Can someone help me with this? I'm having a hell of a time with expected value...

Suppose that the probability that a number X is in the first half of a list of N distinct integers is 1/2. And the probability that it is in the second half of the list is 1/4. Find the average number of comparisons used by the linear search algorithm to find X.

2. ## Re: Expected Value

Is this a problem you came up with yourself? The probabilities should add up to one, and the wording is very ambiguous.

Assuming a uniform distribution in the two halves, the expected value is $\sum_{n=1}^{N/2}\frac{1}{N} +\sum_{n=N/2+1}^{N}\frac{1}{2N}$

3. ## Re: Expected Value

No it is a problem from my professor. Could you expand please? Thanks.

4. ## Re: Expected Value

I read it wrong. The probabilities for all events should add up to one, and I forgot that you also have the event where a number is not in the list (with the probability 1/4).

5. ## Re: Expected Value

Could you show me how to solve it?

6. ## Re: Expected Value

It's pretty much a textbook example of the expected value for a discrete stochastic variable.

Let $X$ be the number of comparisons before you find the number you're looking for in a list of N distinct integers.
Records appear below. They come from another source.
Predictions of a model fitted to DFT for real and hypothetical materials (not simulated directly):

formula	space group	functional	result
Hf₃V₆In₄C₇	P3̄1c	ML-r²SCAN	single-crystal elastic constant C11 343 GPa
NiVLu2	P4/mmm	ML-r²SCAN	absorptive part ε2 of the complex permittivity for 633 nm light 17.2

Estimates from a network trained on simulations for known or invented materials

amorphous Si82Al12Zn6 oxide was studied in ML-r²SCAN+rVV10 (remark: a learned potential made the glass), where its tensile modulus equals 68 GPa.

amorphous Mn65Si35 oxide was studied in ML-r²SCAN with HSE06's shift (remark: a learned potential made the glass; this method failed a lab check), where its predicted E_Tauc equals 3.82 eV.

BaNiBi3 intermetallic (space group Pmn21) was studied in ML-r²SCAN+rVV10, where its Drude plasma energy ħΩ_p equals 3.25 eV.

Within ML-r²SCAN+rVV10 with HSE06 band edges, F-43m CdTe(110) on I-43d Bi4Si3O12(110) is found to have a valence band lineup (CdTe measured from Bi4Si3O12) of 2.07 eV.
ML-r²SCAN+rVV10 predicts that trigonal Mg2In2SeS4 (P-3m1) has a directionally averaged lattice thermal conductivity κl at 300 K for a monoisotopic composition (Peierls–Boltzmann equation, r2SCAN) of 6.3 W/(m·K).

ML-r²SCAN+rVV10 predicts that Be7SiN6 (P-3m1) has an estimated band gap Eg of 4.00 eV.

ML-DD-RSH-CAM predicts that a Sr atom occupying an Ag lattice site in tetragonal AgCuZnSnSe4 (I-4) (remark: further charges may be stable) has a (0/+) charge transition level above the VBM of 1.01 eV.

ML-r²SCAN gives trigonal Mo5Au4Al4 (P-3m1) a shear modulus of 57 GPa.

ML-r²SCAN+U predicts that monoclinic C13H17NO4S (P2_1) has an estimated band gap Eg of 4.16 eV.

$P(X=k)=1/N$ if $1 \leq k \leq N/2$
$P(X=k)=1/2N$ if $N/2 < k \leq N$
$P(X=k)=0$ else

The probabilities come from the assumption that the probability mass is distributed in a uniform manner (simply divide the provided probabilities with the number of integers in each half).

7. ## Re: Expected Value

You have three cases:
case 1: found in first half case2:found in second half case3:not found
In each case you should get best case and worst case scenario in order to reach the average case.
case1: best case (found at position 1 --> 1 comparison) worst case (found at position N/2 -->N/2 comparisons)
Average case (1+N/2)/2= (2+N)/4
case2: best case (found at position N/2+1 --> N/2+1 comparisons) worst case (found at position N --> N comparisons)
Average case (N/2+1+N)/2= (3N+2)/2